> WORK TASK 1
Check each statement against the post on Tanimoto similarity of ECFPs. Reply yes or no for each one, and quote the exact words that decide it.
(a) The literature clearly settles which kind of ECFPs to use for the Tanimoto similarity.
(b) A count vector shows how many times a substructure occurs.
(c) The post deals with both bit vectors and count vectors in detail.
> WORK TASK 2
Using the post on Tanimoto similarity of ECFPs, answer these questions and mark your answers the same way.
(a) Who wrote a blog post on how ECFPs are generated, and in what year?
(b) What does the radius r define?
(c) Which two fixed sizes L are given as examples?

> SELECTED EXTRACT

........

Tanimoto similarity of ECFPs with RDKit: Common pitfalls

A common measure for the similarity of two molecules is the Tanimoto similarity of their ECFPs (Extended Connectivity FingerPrint). However, there is no clear standard in literature for what kind of ECFPs should be used when calculating the Tanimoto similarity, and that choice can lead to substantially different results. In this post I wish to shed light on some results you should know about before you jump into your calculations.

A blog post on how ECFPs are generated was written by Marcus Dablander in 2022 so please take a look at that. In short, ECFPs have a hyperparameter called the radius r, and sometimes a fingerprint length L. Each entry in the fingerprint indicates the presence or absence of a particular substructure in the molecule of interest, and the radius r defines how large the substructures that you consider are. If you have r=3 then you consider substructures made by going up to three hops away from each atom in your molecule. This is best explained by this figure from Marcus’ post:

The vector of all possible substructures that can arise in molecules for e.g. r=3 is very large, so it’s common to reshape the output vector into a fixed size L (e.g. 1024, 2048) using a hash map. This means that there are bit collisions, i.e. each entry in the output vector has to indicate the presence or absence of multiple substructers. In RDKit, you can choose whether you use a very large sparse vector representation, or whether you fold your vector into a fixed size L. You can also choose whether your fingerprint is a bit vector, with entries 0 or 1, or a count vector, which tells you how many times a substructure occurs. We will only cover bit vectors in this blog post.

........

> EXTRACTED MATERIAL
DFT results

Compound	Symmetry	Case	Theory	Remark	Ionization energy [eV]
TlBiTe2	R-3m, rhombohedral	(10-11)-oriented surface, top layer half a plane of Bi, then Te, from the bulk band edges	r²SCAN+rVV10	-	4.41
Ag2MgSiS4	I-4, tetragonal	(112)-oriented surface, top layer S, then Ag2MgSi, from the bulk band edges	DFT-HSE06	-	7.51
huntite-type SmFe3(BO3)4	-	(10-11)-oriented surface, top layer O, then O and Fe, from the bulk band edges	DFT-HSE06	4f levels left out	8.27
tetragonal Ru2Ge3	-	(102)-oriented surface, top layer Ge, then Ge and Ge, from the bulk band edges	DFT-HSE06	-	4.40
Ca6MnN5	P63/mcm, hexagonal	(10-11)-oriented surface, top layer N, then Ca and MnN, from the bulk band edges	DFT-r2SCAN	-	2.71
BiIn2GaS6	P21/m, monoclinic	(10-1)-oriented surface, top layer S (out of InS), then In (out of InS) and S, from the bulk band edges	DFT-HSE06	-	6.77
rutile MgF2	P42/mnm, tetragonal	(101)-oriented surface, top layer F, then Mg, from the bulk band edges	DFT-HSE06	-	10.54
ordered Ba0.5Sr0.25Ca0.25Se	P2/m, monoclinic	(20-1)-oriented surface, top layer half a plane of Ba, then Se, from the bulk band edges	r²SCAN+rVV10	-	3.86
MgBeSn2As4	I-4, tetragonal	(110)-oriented surface, top layer As, then MgSn, from the bulk band edges	r²SCAN+rVV10	-	5.00
LaCrTeO6	P-31c, trigonal	(10-10)-oriented surface, top layer Cr (out of CrTe), then half a plane of O, half a plane of O, Te (out of CrTe) and La2O4, from the bulk band edges	r²SCAN+U	-	5.82
LaSc3(BO3)4	C2/c	(11-1) surface, ending in O over 2 O, from the bulk band edges	DFT-r2SCAN	-	6.87
KAlAs2O7	P-1	(1-10) surface, ending in 2 O over 2 O and Al, from the bulk band edges	DFT-HSE06	-	8.70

First-principles data

* Nb2Rh2TlSb (I-42d, no. 122): MS0 electron effective mass 0.35 m₀
* C6H14F2N2O10Sn2 (P-1, no. 2), at 2 GPa: GLLB-SC electron effective mass 3.61 m₀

........

> ANSWER BOX 1
(a) No: "there is no clear standard in literature for what kind of ECFPs should be used when calculating the Tanimoto similarity"
(b) Yes: "a count vector, which tells you how many times a substructure occurs"
(c) No: "We will only cover bit vectors in this blog post."

> ANSWER BOX 2
(a) Marcus Dablander, in 2022.
(b) How large the substructures that you consider are.
(c) 1024 and 2048.